In afstarke/reSET: Gather and analyze SET-MH data to assess marsh elevation trends

knitr::opts_chunk$set(
  collapse = TRUE,
  comment = "#>"
)

library(reSET)

Overview

The structure and naming conventions of the functions within reSET was inspired by the many bright minds of contributors of the tidyverse suite of packages. For the leveraging auto complete, all the primary functions begin with set_ and are split into families of functions based on the general task of the function. Currently there are 2 primary families:

set_get_** which retrieves data
set_check_** interrogates the data to help in QA or other steps. Currently the statistical analysis steps are being developed within this family but may spin off into a separate set of functions.

Usage

set_get_**

set_get_ functions take either a connection (dbConn or path to the DB) or an existing SET dataframe as returned from a previous set_get_ call and returns something to the user. Most often a dataset, that is in the form of a tidy dataframe is returned. In the case of set_get_stations an sf object (spatial data in the format of a simple feature object) is returned. This is convenient for quick mapping using packages like mapview or tmap.

The workflow begins with establishing a connection object with a database. In this case the NPS Access DB that is referenced in the 2015 Protocol developed by \@jamesc.lynch2015b. By passing the path to the back-end of the Access DB into the function set_get_DB(), you can create an object by assigning the output of the function to a variable, in case of the example below called DBconn. This object holds the information necessary for R to make the connection to the database. The benefit of this approach is that you can do data entry and management (QA?QC) in Access, which provides a better UI experience, and then pull the data direct into R for further work with just needing to run a few lines of code to update the data.

SET.DB.path <- "D:/Data/SET_data/SET_DB_BE_ver_2.94.mdb" # backend Access database from NPS

DBconn <- set_get_DB(SET.DB.path) 

DBconn
#> <OdbcConnection> admin@ACCESS
#>  Database: D:/Data/SET_data/SET_DB_BE_ver_2.94.mdb
#>  ACCESS Version: 04.00.0000

Once you've established the connection using set_get_DB() you can use that object in other set_get_ calls to:

Pull SET station locations out as an sf object for mapping using set_get_stations()

> marshHts <- set_get_receiver_elevations(dbconn = DBconn)
Joining, by = "Location_ID"
> marshHts
Simple feature collection with 39 features and 6 fields
Geometry type: POINT
Dimension:     XY
Bounding box:  xmin: -73.71823 ymin: 40.59572 xmax: -72.14885 ymax: 41.04341
Projected CRS: NAD83(2011) / New York Long Island
# A tibble: 39 x 7
   Survey_Date         Plot_Name Pipe_Z Vertical_Datum X_Coord Y_Coord             geometry
 * <dttm>              <chr>      <dbl> <chr>            <dbl>   <dbl>          <POINT [m]>
 1 2018-11-01 00:00:00 BC-1       0.394 NAVD88           -72.3    41.0 (-72.29104 41.04329)

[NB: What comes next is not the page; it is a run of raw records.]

Estimated by a model fitted to DFT

hexagonal AuSn (10$\bar{1}$0) on a hexagonal LaGa$_2$ (10$\bar{1}$2) substrate
functional: ML-r²SCAN+rVV10
work of separation: 2.07 J/m²

cubic Rh (111) on a trigonal SrSb$_2$O$_6$ (11$\bar{2}$0) substrate
functional: ML-r²SCAN+rVV10
remark: this method failed a lab check: work of separation
work of separation: 2.08 J/m²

Machine-learning estimates, not calculations

Calculations on O$_{\mathrm{i}}$–B$_{\mathrm{Al}}$ in wurtzite aluminium nitride in P6$_{3}$mc, #186 with ML-predicted HSE06 yield a complex binding energy (positive if bound) for B$_{\mathrm{Al}}^{1+}$ + O$_{\mathrm{i}}^{0}$ ⇌ (B$_{\mathrm{Al}}$–O$_{\mathrm{i}}$)$^{1+}$ of 1.22 eV.

With surrogate HSE06, we obtain for Al on Zr's site next to I on O's site in HfZrO4 in Pc (an ordered alloy) a complex binding energy (positive if bound) for E$_{F}$ at the CBM of 0.97 eV.

Calculations on H$_{\mathrm{i}}$–I$_{\mathrm{Si}}$ in diamond cubic elemental silicon with estimated HSE06 (remark: shallow levels aren't counted) yield a double donor level (2+/1+) above E$_{v}$ of 0.51 eV.

With estimated HSE06, we obtain for a vacancy of Ga next to interstitial N in zinc-blende GaSb in F-43m a complex binding energy (positive if bound) for Vac$_{\mathrm{Ga}}^{2-}$ + N$_{\mathrm{i}}^{1+}$ ⇌ (Vac$_{\mathrm{Ga}}$–N$_{\mathrm{i}}$)$^{1-}$ of 1.2 eV.

With ML-predicted HSE06, we obtain for C$_{\mathrm{i}}$ migration in In$_{2}$O$_{3}$ (diindium trioxide) in Ia$\bar{3}$, #206 (bixbyite, q = +4) a migration barrier of 1.71 eV.

Calculations on Ta$_{\mathrm{i}}$ migration in Ge (germanium) in Fd$\bar{3}$m, #227 (diamond-cubic, q = 0) with surrogate r2SCAN yield a migration barrier of 1.79 eV.

With ML-estimated HSE06, we obtain for Sr$_{\mathrm{Ga}}$–Na$_{\mathrm{Ga}}$ in monoclinic gallium sesquioxide a complex binding energy (positive if bound) for Na$_{\mathrm{Ga}}^{1-}$ + Sr$_{\mathrm{Ga}}^{1-}$ ⇌ (Na$_{\mathrm{Ga}}$–Sr$_{\mathrm{Ga}}$)$^{2-}$ of 0.11 eV.

Calculations on Si$_{\mathrm{In}}$–Cu$_{\mathrm{In}}$ in zinc-blende indium monophosphide in F$\bar{4}$3m, #216 with estimated HSE06 yield a complex binding energy (positive if bound) for neutral pair from neutral constituents of 1.52 eV.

Estimated by a model fitted to DFT

Compound	Method	Remark	Work per unit area to separate the interface into two free surfaces [J/m^2]
P63/mmc Ta2GaC(0001) on Fm-3m Li3Sb(111)	ML-estimated r2SCAN+rVV10	this method failed a lab check: work of separation	1.73
P213 PtAl(110) on Fm-3m Rh(111)	ML-estimated r2SCAN+rVV10	-	3.83
Fm-3m ZrN (100)/R-3m Bi4Te3 (01-15) interface	ML-estimated r2SCAN+rVV10	this method failed a lab check: work of separation	1.28
Fm-3m Co(111) on Fddd RuGa2(111)	ML-estimated r2SCAN+rVV10	this method failed a lab check: work of separation	2.81
Cmcm ZrSi2 (010)/I41/a SrMoO4 (001) interface	ML-estimated r2SCAN+rVV10	this method failed a lab check: work of separation	1.63
Pmn21 Ag3PS4 (100)/R-3m BaSiF6 (11-20) interface	ML-estimated r2SCAN+rVV10	-	0.24
Pm-3n W(111) on Im-3m Mo(111)	ML-estimated r2SCAN+rVV10	-	5.71
R-3m Sb (0001)/P6/mmm LaGa2 (0001) interface	ML-estimated r2SCAN+rVV10	-	1.84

Surrogate-model predictions

wurtzite AlN in P63mc, nearest-neighbour configuration of substitutional Na on the Al site and the N-on-Al substitution by ML-HSE06 (remark: shallow levels aren't counted) -> transition level above valence band (0/-1) 2.22 eV
C in Fd-3m, Mo atom at an interstitial site [+2], diamond-cubic by ML-predicted r2SCAN -> migration barrier 2.63 eV
zinc-blende InP, extra, interstitial beryllium atom beside a boron atom occupying an indium site by ML-predicted HSE06 -> fixed-charge binding energy (q = +2) 0.45 eV
monoclinic ZrO2, Si atom occupying a Zr site paired with interstitial Be by ML-HSE06 (remark: shallow levels aren't counted) -> transition level above valence band (-1/-2) 5 eV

These calculated values have been blurred a little, so none is exact

Formula & Symmetry & System & Functional & Remark & Result \\
\hline
HfZrO4 & Pc & substitutional strontium on the hafnium sublattice paired with substitutional yttrium on the hafnium sublattice, an ordered alloy & approximate HSE06 & - & transition level above valence band (0/-1) 0.85 eV \\
hexagonal La2O3 & P-3m1 & vacancy left by a missing O atom paired with N at a site normally held by O at nearest-neighbour distance & approximate HSE06 & a level of N_O–v_O may be missing & transition level above valence band (-1/-2) 5.22 eV \\
4H-SiC & - & nearest-neighbour configuration of Si on the C sublattice and substitutional F on the C site & approximate HSE06 & - & fixed-charge binding energy for F_C(0) + Si_C(0) → F_C–Si_C(0) 1.36 eV \\
β-Ga2O3 & - & substitutional Be on the Ga site paired with one F atom in place of a host O atom at nearest-neighbour distance & approximate HSE06 & - & transition level above valence band (+1/0) -0.49 eV \\
baddeleyite-type HfO2 & - & 1NN complex of Lu at a site normally held by Hf with Lu occupying one Hf site & approximate HSE06 & the host may rearrange around Lu_Hf–Lu_Hf(0) & position of the 0/-2 level above the VBM 1.34 eV \\
anatase (TiO2) & - & Y replacing a Ti atom & approximate HSE06 & - & (0/-1) level measured from the valence band maximum 0.69 eV \\
α-Al2O3 & - & 1NN complex of La at a site normally held by Al with Zr at a site normally held by Al & approximate HSE06 & - & binding energy of the neutral pair 0.9 eV \\
low quartz (SiO2) & - & Ga on Si's site next to S on O's site & approximate HSE06 & Ga_Si–S_O(+3) has rearranged away from the named sites; Ga_Si–S_O(+3) may not be converged; S_O(+2) may not be converged; the host may rearrange around S_O(+2) & binding energy of the pair in charge state +3 4.72 eV \\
Estimated by a model fitted to DFT

Q: What does estimated HSE06 give for an interstitial Be atom next to a single Li interstitial in wurtzite GaN in P63mc?
A: The binding energy at E_F = the conduction band's bottom is -0.13 eV.

Task: estimate the ML-predicted HSE06 result for a complex of the Cl_i defect and F substituting for C at nearest-neighbour separation in 4H-SiC in P63mc (remark: shallow levels aren't counted).
Answer: thermodynamic charge transition level (+2/+1) from the valence band 1.89 eV

Q: What does ML-HSE06 give for the Sn_Sr-Li_i complex in tetragonal SrTiO3 in I4/mcm?
A: The binding energy (positive if they attract) (Sn_Sr(0) + Li_i(+1) → Sn_Sr–Li_i(+1)) is 0.16 eV.

Task: estimate the estimated HSE06 result for the nearest-neighbour pair of the V_O defect and P substituting for O in polar orthorhombic HfO2 (remark: shallow levels aren't counted).
Answer: transition level above valence band (+1/-1) 4.37 eV

Task: estimate the ML-predicted r2SCAN result for migration of interstitial zirconium in Cu2O in Pn-3m (cuprite, charge +4).
Answer: migration barrier 1.08 eV

Q: What does ML-HSE06 give for a complex of a K_i interstitial and a manganese interstitial in wurtzite AlN?
A: The complex binding energy with E_F at the conduction band's bottom is 1.05 eV.

Task: estimate the estimated HSE06 result for fluorine replacing an oxygen atom next to a gallium interstitial in β-Ga2O3.
Answer: binding energy (positive if they attract) (F_O(+1) + Ga_i(+1) → F_O–Ga_i(+2)) -0.11 eV

Task: estimate the estimated HSE06 result for Ag on Zr's site next to Ga on O's site in monoclinic ZrO2 (remark: shallow levels aren't counted).
Answer: energy of the +3/+2 transition below the conduction band bottom 3.98 eV

Q: What does ML-HSE06 give for the nearest-neighbour configuration of Se on the Si sublattice and the Ti_Si substitutional defect in silicon?
A: The binding energy (Fermi level at the conduction band's bottom) is 0.78 eV.

Q: What does ML-HSE06 give for a Sc_In substitution next to Y at an In site in bixbyite In2O3 (remark: shallow levels aren't counted)?
A: The thermodynamic charge transition level (+1/0) from the valence band is 0.39 eV.

Q: What does ML-estimated HSE06 give for a Lu atom occupying an Al site next to Ta on the Al site in α-Al2O3 (remark: shallow levels aren't counted)?
A: The distance of the +2/+1 level below the conduction band is 3.52 eV.

Task: estimate the ML-predicted HSE06 result for an extra Li atom between lattice sites as a nearest neighbour of a single O vacancy in alpha-quartz SiO2.
Answer: binding energy (positive if they attract) (Fermi level at the conduction band's bottom) 0.85 eV

Task: estimate the ML-predicted HSE06 result for a single Ta atom replacing Hf as a nearest neighbour of Ga substituting for Hf in zircon-type HfSiO4 (remark: shallow levels aren't counted).
Answer: -3/-4 transition level relative to the CBM (downward) 0.46 eV

Task: estimate the ML-predicted HSE06 result for lithium in place of one gallium atom next to substitutional silicon on the arsenic sublattice in zinc-blende GaAs in F-43m.
Answer: binding energy with the Fermi level at the valence band's top 0.67 eV

Task: estimate the ML-predicted HSE06 result for the Al_B-H_i complex in c-BAs.
Answer: binding energy (positive if they attract) (between neutral defects) 0.12 eV

Task: estimate the ML-predicted HSE06 result for a Si atom occupying a S site next to a Na atom at an interstitial site in 2H-MoS2 in P63/mmc (remark: shallow levels aren't counted).
Answer: energy of the +1/0 transition above the valence band top 0.37 eV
Machine-learning estimates, not calculations

Formula & Method & Work of separation (WoS) [J/m2] \\
\hline
P4$_2$/mnm MnF$_2$(110) grown on P-3m1 Nd$_2$O$_3$(0001) & surrogate r2SCAN+rVV10 & 1.17 \\
P213 PdGa(100) on I4/mmm In(110) & surrogate r2SCAN+rVV10 & 1.73 \\
Fm-3m ThO2(111) on Fm-3m Na2S(111) & surrogate r2SCAN+rVV10 & 0.28 \\
P6/mmm LaCu$_2$(10-10) grown on P4/mmm FePd(101) & surrogate r2SCAN+rVV10 & 2.98 \\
Estimated by a model fitted to DFT

Within ML-estimated r²SCAN+rVV10, Pm-3m ScAl3(111) on P63/m Si3N4(10-10) (remark: this method failed a lab check: work of separation) is found to have a work per unit area to separate the interface into two free surfaces of 2.39 J/m^2.
P-6m2 NbN(10-11) on R32 Ni3S2(21-31) was studied in ML-estimated r²SCAN+rVV10, where its work per unit area to separate the interface into two free surfaces equals 2.73 J/m^2.
Within ML-estimated r²SCAN+rVV10, Fddd InOF (011) covered by P6222 NbSi2 (10-10) (remark: this method failed a lab check: work of separation) is found to have a work per unit area to separate the interface into two free surfaces of 2.01 J/m^2.
Within ML-estimated r²SCAN+rVV10, Pnnm NiSb2(010) on P4/mbm KAlF4(102) (remark: this method failed a lab check: work of separation) is found to have a work per unit area to separate the interface into two free surfaces of 0.21 J/m^2.
Pt (111) deposited on B-terminated MgB2 (0001) (aluminium diboride structure) was studied in ML-estimated r²SCAN+rVV10 (remark: this method has passed no lab check, and failed one on pairs that react), where its reversible work per unit area to separate the interface into two free surfaces equals 4.28 J/m^2.
Within ML-estimated r²SCAN+rVV10, P63/mmc Zr(0001) on Fd-3m C(111) (remark: this method failed a lab check: work of separation) is found to have a work per unit area to separate the interface into two free surfaces of 5.76 J/m^2.
Within ML-estimated r²SCAN+rVV10, Cmcm TaB (111) covered by P213 CoSi (100) is found to have a work per unit area to separate the interface into two free surfaces of 4.13 J/m^2.
Within ML-estimated r²SCAN+rVV10, I4/m Ti5Te4 (100) covered by I-4 Ti3Ge (101) is found to have a work per unit area to separate the interface into two free surfaces of 1.77 J/m^2.
Within ML-estimated r²SCAN+rVV10, Pnma CaSnO3 (010) covered by I-4 ZnAl2Se4 (001) is found to have a work per unit area to separate the interface into two free surfaces of 1.64 J/m^2.
P21/c Pt5Se4 (001) covered by I4/mmm In (110) was studied in ML-estimated r²SCAN+rVV10, where its work per unit area to separate the interface into two free surfaces equals 1.4 J/m^2.
P41212 SiO2 (101) covered by P-6m2 MoP (10-11) was studied in ML-estimated r²SCAN+rVV10 (remark: this method failed a lab check: work of separation), where its work per unit area to separate the interface into two free surfaces equals 2.39 J/m^2.
I4/mmm Pa (110) covered by Pnma Ni2Ge (101) was studied in ML-estimated r²SCAN+rVV10, where its work per unit area to separate the interface into two free surfaces equals 3.96 J/m^2.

Surrogate-model predictions

compound & theory & remark & work of separation [J/m²] \\
\hline
ferroelectric orthorhombic HfO$_2$(100) with a cubic LuPd(110) overlayer & ML-estimated r2SCAN+rVV10 & this method failed a lab check: work of separation & 1.84 \\
tetragonal InBi(102) with a hexagonal Mg(10-11) overlayer & ML-estimated r2SCAN+rVV10 & - & 0.88 \\
trigonal Ni$_2$In$_3$(0001) with a cubic LiZn(111) overlayer & ML-estimated r2SCAN+rVV10 & - & 2.32 \\
monoclinic NbSb$_2$(20-1) with an anti-ThCr2Si2-type Gd$_2$BiO$_2$(101) overlayer & ML-estimated r2SCAN+rVV10 & - & 1.07 \\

Machine-learning estimates, not calculations

crystal & space group & system & functional & result \\
\hline
alpha-Al2O3 & R-3c & La on Al's site next to Sb on Al's site & ML-predicted DFT-HSE06 & binding energy (La_Al⁰ + Sb_Al²⁺ ⇌ (La_Al–Sb_Al)²⁺, positive = bound) 0.35 eV \\
monoclinic hafnium oxide & P21/c & vacancy–Be defect pair (VHf–BeHf) & ML-DFT-HSE06 & binding energy (Fermi level in the middle of the gap, positive = bound) -0.92 eV \\
zincblende SiGe & - & O–Mg defect pair (O_i–Mg_Si), compositionally ordered alloy & surrogate DFT-HSE06 & binding energy (Mg_Si⁰ + O_i⁰ ⇌ (Mg_Si–O_i)⁰, positive = bound) 0.71 eV \\
4H-silicon carbide & - & vanadium at an interstitial site paired with Mg replacing C & ML-DFT-HSE06 & binding energy (Mg_C⁰ + vanadium_i²⁺ ⇌ (Mg_C–vanadium_i)²⁺, positive = bound) 2.48 eV \\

Calculated results with some random noise added

With approximate HSE06, we obtain for the complex formed by a B atom occupying a Ga lattice site and a Si atom occupying a Ga lattice site (B_{Ga}–Si_{Ga}) in ZB GaAs an E_b for neutral defects (positive if bound) of -0.32 eV.
Calculations on the complex formed by substitutional B and the O interstitial (B_{Ge}–O_{i}) in Ge-I with approximate HSE06 yield an E_b for B_{Ge}^- + O_{i}^0 ⇌ (B_{Ge}–O_{i})^- (positive if bound) of 0.96 eV.
With approximate HSE06, we obtain for Se on S's site next to interstitial H in 2H-MoS2 in P63/mmc an E_b for neutral defects (positive if bound) of 0.38 eV.
Calculations on the complex formed by a Mg atom occupying an In lattice site and a Si atom occupying an In lattice site (Mg_{In}–Si_{In}) in bixbyite In2O3 in Ia-3 with approximate HSE06 yield an E_b for Mg_{In}^- + Si_{In}^+ ⇌ (Mg_{In}–Si_{In})^0 (positive if bound) of 0.34 eV.
Calculations on the complex formed by a C atom occupying an O lattice site and a missing O atom (C_{O}–v_{O}) in monoclinic HfO2 with approximate HSE06 (remark: C_O–v_O(+8) may not be converged; the host may rearrange around C_O(+6); C_O(+6) may not be converged) yield an E_b for C_{O}^6+ + v_{O}^2+ ⇌ (C_{O}–v_{O})^8+ (positive if bound) of -2.15 eV.
With approximate HSE06, we obtain for Al on Si's site next to Sc on Si's site in 4H-SiC in P63mc an E_b for Fermi energy at mid-gap (positive if bound) of -0.69 eV.
With approximate HSE06, we obtain for the complex formed by substitutional B and substitutional Sn (B_{C}–Sn_{C}) in cubic C in Fd-3m an E_b for neutral defects (positive if bound) of 1.35 eV.
With approximate HSE06, we obtain for the complex formed by Si on the N site and a missing N atom (Si_{N}–v_{N}) in β-Si3N4 an E_b for Si_{N}^2+ + v_{N}^+ ⇌ (Si_{N}–v_{N})^3+ (positive if bound) of -0.07 eV.
Calculations on the complex formed by a B atom occupying an Al lattice site and a native N interstitial (B_{Al}–N_{i}) in wurtzite AlN in P63mc with approximate HSE06 yield an E_b for B_{Al}^0 + N_{i}^+ ⇌ (B_{Al}–N_{i})^+ (positive if bound) of 1.29 eV.
With approximate HSE06, we obtain for the complex formed by a missing In atom and the H interstitial (v_{In}–H_{i}) in monoclinic ZnGaInO4 in P2/m (long-range-ordered alloy) an E_b for v_{In}^2- + H_{i}^+ ⇌ (v_{In}–H_{i})^- (positive if bound) of 2.46 eV.
Calculations on the complex formed by a S atom occupying an O lattice site and a S atom occupying an O lattice site (S_{O}–S_{O}) in β-Ga2O3 with approximate HSE06 yield an E_b for S_{O}^0 + S_{O}^2+ ⇌ (S_{O}–S_{O})^2+ (positive if bound) of 1.03 eV.
With approximate HSE06, we obtain for Ge on Y's site next to Zr on Y's site in cubic Y2O3 in Ia-3 an E_b for Ge_{Y}^+ + Zr_{Y}^+ ⇌ (Ge_{Y}–Zr_{Y})^2+ (positive if bound) of 0.2 eV.
Calculations on B on Si's site next to interstitial Cr in diamond cubic Si in Fd-3m with approximate HSE06 yield an E_b for B_{Si}^- + Cr_{i}^+ + h⁺ ⇌ (B_{Si}–Cr_{i})^+ (positive if bound) of 0.52 eV.
Calculations on Ag on Zn's site next to interstitial H in zinc-blende ZnS in F-43m with approximate HSE06 yield an E_b for Ag_{Zn}^- + H_{i}^+ ⇌ (Ag_{Zn}–H_{i})^0 (positive if bound) of 1.22 eV.
Calculations on the complex formed by a B atom occupying a Ga lattice site and an O atom occupying a N lattice site (B_{Ga}–O_{N}) in α-GaN with approximate HSE06 yield an E_b for Fermi energy at mid-gap (positive if bound) of 0.4 eV.
With approximate HSE06, we obtain for the complex formed by a La atom occupying an Al lattice site and an Y atom occupying an Al lattice site (La_{Al}–Y_{Al}) in sapphire (Al2O3) an E_b for La_{Al}^0 + Y_{Al}^0 + e⁻ ⇌ (La_{Al}–Y_{Al})^- (positive if bound) of 0.54 eV.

These calculated values have been blurred a little, so none is exact

hexagonal La2O3, Hf_La substitutional defect immediately neighbouring Al at a site normally held by La / approximate HSE06 / binding energy associated with Al_La(0) + Hf_La(+1) → Al_La–Hf_La(+1) 0.23 eV
Y2O3, diffusing La interstitials in charge state +3, bixbyite / approximate r2SCAN / kinetic barrier to long-range diffusion (in all three dimensions) 1.92 eV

Surrogate-model predictions

orthorhombic Ag₂SO₄(001) covered by orthorhombic Cu₂ZnSiS₄(110) | ML-predicted r²SCAN+rVV10 | work of separation per unit area 0.65 J m⁻²
cubic Rb₂PtCl₆(100) covered by hexagonal CuI(112̄0) | ML-predicted r²SCAN+rVV10 | work of separation per unit area 0.18 J m⁻²
tetragonal HgCdTe₂(001) [zincblende (100)] covered by tetragonal Ta₄N₅(001) | ML-predicted r²SCAN+rVV10 (remark: this method failed a lab check: work of separation) | work of separation per unit area 1.05 J m⁻²
rhombohedral MgPSe₃(0001) covered by cubic Li₂O(111) | ML-predicted r²SCAN+rVV10 | work of separation per unit area 0.33 J m⁻²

Surrogate-model predictions

[estimated r2SCAN+rVV10] Ti (0001) deposited on V₃Si (100): work of interfacial separation = 4.53 J m⁻²
[estimated r2SCAN+rVV10] Nb₃B₂ (111) deposited on SmRh (100): work of interfacial separation = 4.69 J m⁻²
[estimated r2SCAN+rVV10] Ag₃AsS₄ (010) deposited on LuTaO₄ (010): work of interfacial separation = 0.46 J m⁻²
[estimated r2SCAN+rVV10] Pt (100) deposited on Pt₃Ge (101): work of interfacial separation = 3.74 J m⁻²
[estimated r2SCAN+rVV10] PdCoO₂ (011̄2) deposited on PmPo (100): work of interfacial separation = 2.12 J m⁻²
[estimated r2SCAN+rVV10] LaMg (100) deposited on LiF (100) (remark: this method failed a lab check: work of separation): work of interfacial separation = 0.37 J m⁻²
[estimated r2SCAN+rVV10] LiAlGe (110) deposited on Pb₂ZrTiO₆ (110) [perovskite (100)]: work of interfacial separation = 1.34 J m⁻²
[estimated r2SCAN+rVV10] AcH₂ (111) deposited on ZrSi₂ (021): work of interfacial separation = 1.78 J m⁻²
[estimated r2SCAN+rVV10] Pnma Pt3Ge2(101) on Pnma HfSi(001): work of interfacial separation = 3.11 J m⁻²
[estimated r2SCAN+rVV10] MgCu₂ (111) deposited on Cr (111): work of interfacial separation = 3.25 J m⁻²
[estimated r2SCAN+rVV10] Sr(111) on LaPO4(010) (monazite structure) (remark: this method failed a lab check: a work of adhesion's change between two substrates): work of separation (WoS) = 0.59 J m⁻²
[estimated r2SCAN+rVV10] ZrS (001) deposited on Sr₃V₂O₈ (011̄2) (remark: this method failed a lab check: work of separation): work of interfacial separation = 1.04 J m⁻²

Estimated by a model fitted to DFT

{"formula": "CdF2(111) (Fm-3m) on WS2(0001) (P6_3/mmc)", "xc": "surrogate r2SCAN+rVV10", "work of separation [J/m2]": 0.29}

Estimates for ideal, clean interfaces

According to ML-r2SCAN+rVV10, I4/mmm Rb2CaH4(001) on Pnma LaBO3(101) has a work of separation of 0.4 J/m².
At the ML-r2SCAN+rVV10 level, the hafnium(10$\bar{1}$1)/dysprosium(10$\bar{1}$1) interface shows a work of separation of 2.7 J/m².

Estimated by a model fitted to DFT

Within ML-estimated r2SCAN+rVV10, orthorhombic Li2PdO2 (001) on top of cubic MgAl2O4 (100) is found to have a work of separation of 1.82 J/m².

FeB-type ZrGe (001) on top of fcc Ac (100) was studied in ML-estimated r2SCAN+rVV10, where its work of separation equals 2.07 J/m².

Within ML-estimated r2SCAN+rVV10, Na(110) on NbN(001) (rock salt structure) (remark: this method has passed no lab check, and failed one on pairs that react) is found to have a work of separation of 0.76 J/m².

rhombohedral Ba3Nb2O8 (01-12) on top of orthorhombic LaScO3 (001) was studied in ML-estimated r2SCAN+rVV10, where its work of separation equals 1.34 J/m².

trigonal Tm2O2S (0001) on top of orthorhombic Si2N2O (010) was studied in ML-estimated r2SCAN+rVV10, where its work of separation equals 2.35 J/m².

Im-3m K(111) on Fm-3m Pd(111) was studied in ML-estimated r2SCAN+rVV10, where its work of separation equals 1.65 J/m².

Within ML-estimated r2SCAN+rVV10, orthorhombic FeAl3Si2 (100) on top of trigonal MgCl2 (0001) (remark: this method failed a lab check: work of separation) is found to have a work of separation of 0.21 J/m².

fcc Au (111) on top of cubic ZnS (100) was studied in ML-estimated r2SCAN+rVV10 (remark: this method failed a lab check: work of separation), where its work of separation equals 0.94 J/m².

Within ML-estimated r2SCAN+rVV10, hexagonal ZnO (11-20) on top of rhombohedral CaPtF6 (01-12) is found to have a work of separation of 0.96 J/m².

Within ML-estimated r2SCAN+rVV10, Pm-3m Cu3Au(100) on Pbcn Rh2O3(100) (remark: this method failed a lab check: work of separation) is found to have a work of separation of 2.61 J/m².

rhombohedral SrSn2As2 (0001) on top of orthorhombic SrCaGe (001) was studied in ML-estimated r2SCAN+rVV10 (remark: this method failed a lab check: work of separation), where its work of separation equals 0.7 J/m².

tetragonal BaSe3 (001) on top of rhombohedral RbLaS2 (0001) was studied in ML-estimated r2SCAN+rVV10, where its work of separation equals 0.28 J/m².

orthorhombic ZrGe2 (010) on top of rhombohedral BiFeO3 (11-20) was studied in ML-estimated r2SCAN+rVV10 (remark: this method failed a lab check: work of separation), where its work of separation equals 2.75 J/m².

Within ML-estimated r2SCAN+rVV10, oP10-CrB4 (101) on top of tetragonal Ba2HfS4 (001) (remark: this method failed a lab check: work of separation) is found to have a work of separation of 0.9 J/m².

R-3c Zr3O(0001) on P4/mmm MnAl(001) was studied in ML-estimated r2SCAN+rVV10, where its work of separation equals 3.92 J/m².

Within ML-estimated r2SCAN+rVV10, cubic YPo (100) on top of bcc W (110) is found to have a work of separation of 1.97 J/m².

Surrogate-model predictions

Compound & Theory & Remark & Work of separation (WoS) [J m⁻²] \\
\hline
K$_2$O (110)/As$_2$Te$_3$ (201) stack & surrogate r2SCAN+rVV10 & - & 0.55 \\
In$_4$Se$_3$ (100)/NaLuS$_2$ (10$\bar{1}$4) stack & surrogate r2SCAN+rVV10 & - & 0.72 \\
ZrB$_{12}$ (100)/BaAg$_5$ (11$\bar{2}$1) stack & surrogate r2SCAN+rVV10 & - & 2.16 \\
Ti (0001)/KLaO$_2$ (10$\bar{1}$4) stack & surrogate r2SCAN+rVV10 & this method failed a lab check: work of separation & 1.27 \\
Bi$_2$MgO$_6$ (100)/SrZnF$_4$ (101) stack & surrogate r2SCAN+rVV10 & - & 1.02 \\
body-centered cubic W (100)/Ca$_2$V$_2$O$_7$ (101) stack & surrogate r2SCAN+rVV10 & this method failed a lab check: work of separation & 2.09 \\
Cmcm Hf3AlN(001) on Fm-3m Ca(111) & surrogate r2SCAN+rVV10 & - & 1.69 \\
I-42d CuInTe2(103) on P-3m1 ZrS2(0001) & surrogate r2SCAN+rVV10 & - & 0.28 \\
These calculated values have been blurred a little, so none is exact

At the approximate HSE06 level, the Sn_Hf-V_Hf pair in monoclinic HfO2 (remark: the host may rearrange around Sn_Hf–v_Hf(-1); Sn_Hf–v_Hf can rearrange into a lower defect; the host may rearrange around v_Hf(-1)) shows a binding energy (attraction positive) for Sn_Hf(0) + v_Hf(-1) → Sn_Hf–v_Hf(-1) of -0.02 eV.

Extract SET data in a tidy format using set_get_sets()
Extract Surface Accretion data into a tidy format using set_get_accretions()
set_get_receiver_elevations() will return an sf object with surveyed receiver elevations
set_get_absolute_heights() returns height-adjusted elevations of the marsh surface based on the NAVD88 surveyed receiver elevation and the SET equipment used including pin heights (see ?set_get_pinlengths and ?set_pinhts utility function.)

set_check_**

set_check_ functions help with some basic QA tasks. The current focus is on flagging and finding pin readings that may have issues that should be investigated. The focus of these functions is to leave the original raw data alone in the database and flag it for either filtering within a workflow in R or using it as a sort of check list for performing QA checks on the data within the database. It is important to know that all the functions within reSET do not alter the original data in it's source. That is the role of project managers during regular QA work flows.

set_check_measures() looks for errant data points based on incremental changes and notes made within database.
set_check_pins() returns a very simple tibble with Notes made within the database for a given pin. A unique pin ID is returned for use in additional filtering or queries both within Access or R $$Under development$$
set_check_doublereads() provides a mechanism to flag SET data that has multiple SET readers through its history. Teamed with set_get_doublereads() a user can find and handle those SET reader transitions as deemed appropriate. One method that is in development is to group the data by each SET reader, calculate the incremental change over time, and then within each unique SET reader perform a rolling sum or aggregation of the change observed for each reading, which in effect removes the 'bias' that may be brought in with a change in SET reader $$more on this approach to come$$. The downside to this approach is that any transitions between SET readers that were not 'double read' - a reading by each SET reader on the same day - would create a gap between the last reading made by the previous SET reader and the second reading made by the following SET reader which may leave large gaps. Further issues may arise if these changes were made more frequently (annually).